The Quarantine and John Prine

By John Hoven

Saturday the 11th, April 2020. Got the news today. The troubadour of my soul’s playlist, the gravel-voiced poet of so many of our flyfishing adventures, John Prine, was hooked up to a ventilator. He didn’t survive. I keep waiting for one of the dearly departed to claw themselves out of the dirt, and then this thing is really on. But for me, being in Minnesota, where running water is mostly measured by retreating glaciers and the prairie potholes they left behind, the passing of Prine to the Corona brought it home. It’s personal. We lost a fishing pal. 

I can play the guitar. Kinda like I can make that cast when the wind is howling, the clouds are hurling rain or snow, and the fish are rising just past my ability. I would categorize my musical aptitude, fly placement, and wedge game somewhere between meh and passible, knowing that two of the three are on ice more than half the year. A couple of the other guys in our group are musical, but most of them just like drinking scotch and requesting worn out renditions of our favorites. After 25 years of fishing together, the rhythm of the night after a day on the water—the cribbage games, the stories, the laughs, the songs—is pretty predictable. And in that same way, like water to the fish, it is needed. Cherished and desired when deprived of them for too long. 

In Prine’s rendition of a classic Blaze Foley song, “Clay Pigeons,” the nugget of truth offers, “I’ll build me a castle of memories, just to have somewhere to go.” And isn’t that the beauty? Isn’t that the shiny chenille in the otherwise drab fly? The joy in a cold beer tossed from the cooler. Taking your turn on the sticks. The sandwich savored mid-day of a float. A bit of trash talk. The laughs. The sense of wholeness, of self-being, with your buddies, on a boat, on a river. The cast, the placement, the eat, the miss, the grab, the fight, the net, the release. Just as happy if it was you or the other fella. How you would’ve cut off your arm to have any bit of that mid-quarantine? A true castle of memories, indeed. The soothing poetry of John Prine three scotches in. The way three chords can be made into a symphony in the right hands. 

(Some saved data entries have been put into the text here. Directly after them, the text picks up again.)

DFT results

When tetragonal MnFeNi$_{2}$Pt$_{4}$ (#139) is calculated with r2SCAN (remark: doubtful: the cell and its end members may not have kept one structure), the formation energy referenced to the Fm$\bar{3}$m phases of MnFeNi$_{6}$ and MnFePt$_{6}$ is -62.47 meV per atom.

- Li2SOH2 (Pmn2_1): r2SCAN hole mass (harmonic mean over directions) 0.923 m_e, energy of mixing from LiOH and LiSH in the Ama2 structure 28.75 meV/atom
- MgZn5CdSe7 (Cm): rev-vdW-DF2 hole mass (harmonic mean over directions) 0.267 m_e
- Na2LaBiS4 (P2/m): WC hole mass (harmonic mean over directions) 0.567 m_e
- Ag2Cu2TiTe4 (I-42m): r2SCAN hole mass (harmonic mean over directions) 0.561 m_e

When Mo<sub>3</sub>TiGe<sub>8</sub> (space group Pm) (-3% strain applied along the [100] axis) is calculated with DFT (PBEsol), the lattice constant a is 6.179 Å, the lattice constant b is 3.454 Å, the lattice constant c is 8.688 Å, the density is 8.211 g/cm³, the mean distance to the nearest neighbour is 2.576 Å and the shortest distance from Mo to its first shell of neighbours is 2.555 Å.
We ran MACE-MPA-0 (machine-learned potential) on LuFeBC (space group P4mm) and found that its elastic constant C11 is 181.1 GPa, its elastic constant C12 is 73.71 GPa, its elastic constant C13 is 81.87 GPa, its elastic constant C33 is 199.9 GPa and its elastic constant C44 is -80.60 GPa.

We’ll finger-pick our way through “Clay Pigeons,” “Long Monday,” “Mexican Home,” and “Unwed Fathers,” as predictable as our buddies who strip a Woolly Bugger from Alaska to Mexico just to see what happens. In “That’s the Way the World Goes Round,” the seemingly ominous half-an-inch-of-water, assured to drown us, instead reminds us that things aren’t as bad as they seem. 

The playlist of our time is not separable from our memory. On a dirt road in Minnesota, a familiar tune takes control of the oars in your mind, placing you at that spot on the river, right where you need to be. Maclean wrote, “Eventually, all things merge into one, and a river runs through it.” I would add: And there is music in the background. And there’s a good chance it’s a John Prine tune. If you are not currently a fan, it is only because you don’t know it yet. 

 

John Hoven checks eyes for a living. His friends put up with him for his propensity to fall into the river, and his willingness to serenade them after a drink or two.